Long before The Bucket List I had decided that running the Houston Marathon should be on my life’s list. I was athletic as a kid, but was built a lot more like a linebacker than a whippet. But as the training miles racked up, it became apparent that my knees just did not have the same dream.
I read Ken Hoffman’s column one day about his MS150 bike ride from San Antonio to Corpus Christi and he said the magic words: it was downhill. I decided right then that a 170 mile bike ride was an acceptable substitute for a 26 mile run. Besides, there’s a lot to be said about a sport where you get to sit down.
It wasn’t going to be that simple either. It took me 4 years, two knee surgeries, one try at Corpus Christi and over 2,500 miles of training before I rode every last mile from Houston to Austin in the MS 150 last year. It was one of the most incredible, joyful, painful and exhilarating experience I think I have ever had. But it took a few months later to figure out why it meant so much to me.
It wasn’t exactly that I had actually done it…It was because I didn’t think I could. All the things that got in the way those 4 years and every time I drove to Austin, I said “I can’t do this. Are you nuts?”

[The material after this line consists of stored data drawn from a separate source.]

Computed properties of Sn4S3Se5 (Cm)

This crystal was built from W4S3Se5 (Cm; itself made from WSe2 by substitution) by replacing W by Sn.

How was it computed?
VASP relaxed the cell in PBE+D3(BJ), with PBE PAW potentials (S, Se, Sn_d), a 450 eV cutoff, Gaussian smearing of 0.1 eV.

Computing times, on virtual CPUs of a shared server
Method | k-points | One run
PBE+D3(BJ) (VASP) | 9×5×9 | 3.2 min on 8 CPUs
One run is the wall time to compute the 12-atom cell from scratch, at fixed geometry with those k-points, plus any analysis of its bands, orbitals and charges, which differs between methods.

An atom moved by 1.1 Å as the cell relaxed, so its bonds may not be those that it was built with. The cell's proportions changed by 47% as it relaxed. The formation energy's elemental references include the S8 molecule.

Where are the atoms?
{"space_group": "Cm (No. 8)", "abc_angstrom": [24.113, 3.778, 6.527], "angles": [90, 95.77, 90], "sites": [["S", "2a", 0.4348, 0, 0.1513], ["S", "2a", 0.6866, 0, 0.5602], ["S", "2a", 0.5664, 0, 0.8507], ["Se", "2a", 0.3075, 0, 0.4392], ["Se", "2a", 0.9423, 0, 0.6535], ["Se", "2a", 0.1939, 0, 0.0635], ["Se", "2a", 0.8075, 0, 0.935], ["Se", "2a", 0.059, 0, 0.3454], ["Sn", "2a", 0.8742, 0, 0.2939], ["Sn", "2a", 0.1263, 0, 0.7046], ["Sn", "2a", 0.3751, 0, 0.7974], ["Sn", "2a", 0.6265, 0, 0.2054]]}

What does the calculation predict?
Property | PBE+D3(BJ)
Band gap (eV) | 0.54
Formation energy (eV/atom) | −0.418
Volume per atom (Å³) | 24.65

In PBE+D3(BJ) the gap is indirect; the valence edge is mainly Se p and S p; the conduction edge is mainly Sn s and Se p.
MnPt3Ni12 (P4/mmm)

This crystal was modelled from MnCo3Ni12 (P4/mmm) by replacing Co by Pt.

Method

I have come to believe that it’s good for my soul to try something I don’t think I can do. Children learn confidence by tackling one thing, then another, better prepared each time to take on the next. I believe that no matter how old I become, I must keep challenging myself to take on something that seems impossible or too difficult because in doing that I stay young and fresh and alive.
As I see friends lose jobs and soon after their faith in themselves, I recognize that same fear in me that comes when memory can’t retrieve that word I need or I wonder sometimes what lies ahead. I believe the secret of life is to keep reaching and stretching and taking on those things I don’t think I can do because the next big hill will be easier since I have done all the other ones.
Since that ride to Austin, I have done two others that I was not able to finish, but I’m training for another because the journey has become enough.
And by the way Ken, San Antonio to Corpus is definitely not downhill.